Can I recover from this upgrade path?

We have 2 simple self-managed air-gapped gitlab servers, a test and one for actual usage.

  • Omnibus, using all the embedded components
  • update method is to bring over the rpms and apply per online documentation for this environment
  • ee edition, premium level support
  • RHEL 8.10
  • gitlab and OS are required to be updated for vulnerabilities at minimum every 30 days

The SA, in response to patching requests for the past 3 months, followed this upgrade path on both test and for-use servers:
16.11.10 => 17.3.5 => 17.4.2

He followed the online upgrade helper application, which he says recommended the 17.3.5 to 17.4.2 in October.
Though he skipped what is now the .z version between the 17 step upgrades, both instances were working.

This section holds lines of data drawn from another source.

# Neural-network predictions for known or invented materials (not first-principles results)

We ran ML-r2SCAN+rVV10 on H32C33S2N2O4 (P-1, triclinic) and found that its shear modulus is 5.2 GPa.
We ran ML-HSE06+D3 on HgAs2Cl2 (R-3m) and found that its formation energy is -0.50 eV/atom.
We ran ML-r2SCAN+rVV10 on LiTlPo (P4/nmm) and found that its hole mass is 0.39 m_e.
When Mg2GaVO6 (R3) is calculated with ML-r2SCAN, the static dielectric constant is 24.0.
When Al7Fe8Cu14SiAg2S32 (I-42m, tetragonal) is calculated with ML-rev-vdW-DF2, the estimated band gap is 0.00 eV.
When a neutral phosphorus-site vacancy in Ba8Ra4Ti3P12 (P-1, triclinic) (P-rich) is calculated with ML-r2SCAN, the formation energy is 3.10 eV.
When BaInAlF6 (P3m1) is calculated with ML-HSE06, the estimated band gap is 5.07 eV.
We ran ML-r2SCAN on Ta2GeMoO10 (P2/c) and found that its electronic permittivity by r2SCAN is 5.04.
When amorphous Y51Hf37Se12 is calculated with ML-r2SCAN+rVV10 (remark: a learned potential made the glass), the Young's modulus is 58 GPa.
We ran ML-r2SCAN on ZrGa3Co2Ru2 (R-3m, rhombohedral) and found that its plasma frequency is 3.45 eV.
When CaCu2MoPdS6 (P1, triclinic) is calculated with ML-HSE06, the estimated band gap is 1.13 eV.
When Sr solute in hcp Co at 400 K is calculated with ML-r2SCAN, the free energy of segregation to grain boundaries is -1.87 eV.
We ran ML-r2SCAN with HSE06 band edges on an yttrium-on-calcium substitution in BaCa(CO3)2 (P21/m, monoclinic) (in the growth that favours it most) (remark: further charges may be stable) and found that its formation energy with Fermi level in mid gap is 0.71 eV.
We ran an ML model of the study of adsorption in HSE06 (starting from r2SCAN's structures) on the (100) surface of Pb2Ti3O8 (C2/m) and found that its adsorption energy of NH3 by HSE06 is -0.55 eV.
When amorphous Te64Si25Ge11 is calculated with ML-r2SCAN+D3 (remark: a learned potential made the glass), the formation energy is 0.03 eV/atom.
When the trigonal HfSe2(0001)/rhombohedral InGaZnO4(11-20) heterointerface, fit 2 is calculated with ML-r2SCAN+rVV10 with HSE06 band edges, the valence offset (film less substrate) is 0.73 eV.
When a GaAs0.3125Sb0.6875/In0.9375Al0.0625P heterostructure on AlSb(110) is calculated with ML-HSE06 + spin-orbit coupling (remark: this method failed a lab check), the hole barrier from the first layer into the second is 0.74 eV.
When K6IRh12 (P4mm, tetragonal) is calculated with ML-r2SCAN, the estimated band gap is 0.00 eV.
When NdGaO3 (R-3c) is calculated with ML-r2SCAN, quasi-harmonic to first order, the mean linear thermal expansion at 300 K by r2SCAN is 9.2 10⁻⁶/K.
We ran ML-HSE06 + spin-orbit coupling on a GaAs/In0.25Al0.5625Ga0.1875As heterostructure on In0.03Al0.97P(110) (remark: this method failed a lab check) and found that its electron barrier from the first layer into the second is -0.25 eV.
We ran ML-r2SCAN on the crystalline Cr3Pt–a-HfO2 interface (remark: a learned potential made the glass) and found that its unrelaxed work of separation is 2.98 J/m².
We ran ML-HSE06 on amorphous S48Sb21As16Te15 (remark: a learned potential made the glass) and found that its estimated gap without tail states is 1.91 eV.
When the cubic MgAl2O4(110)/cubic TlCl(100) heterointerface, fit 2 is calculated with ML-r2SCAN+rVV10 with HSE06 band edges, the valence offset (film less substrate) is -2.16 eV.
We ran ML-r2SCAN on ReTi on amorphous HfO2 with 4.5 O/nm² between them (remark: a learned potential made the glass; this method failed a lab check) and found that its effective work function is 3.94 eV.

This month, he continued the path thusly for the test server:
16.11.10 => 17.3.5 => 17.4.2 => 17.5.2
Yes, he did skip the 17.4.4.

Though he said he got no errors from the installer, the gitlab instance failed to start.

I’d like some suggestions, ideas, advice, speculation, or experience. :slightly_smiling_face: before I start the rebuild the test environment.

Is it more likely that skipping the zed version of 17.3 (17.3.7), or skipping the zed of 17.4 (17.4.4) caused a problem or omission with the db tables that caused the 17.5.2 install to fail to start? Or could that cryptic “Potential PostgreSQL index corruption when upgrading OS - glibc locale data compatibility” posted on the upgrade path calculator, as monthly kernel updates usually update the glibc libraries as well?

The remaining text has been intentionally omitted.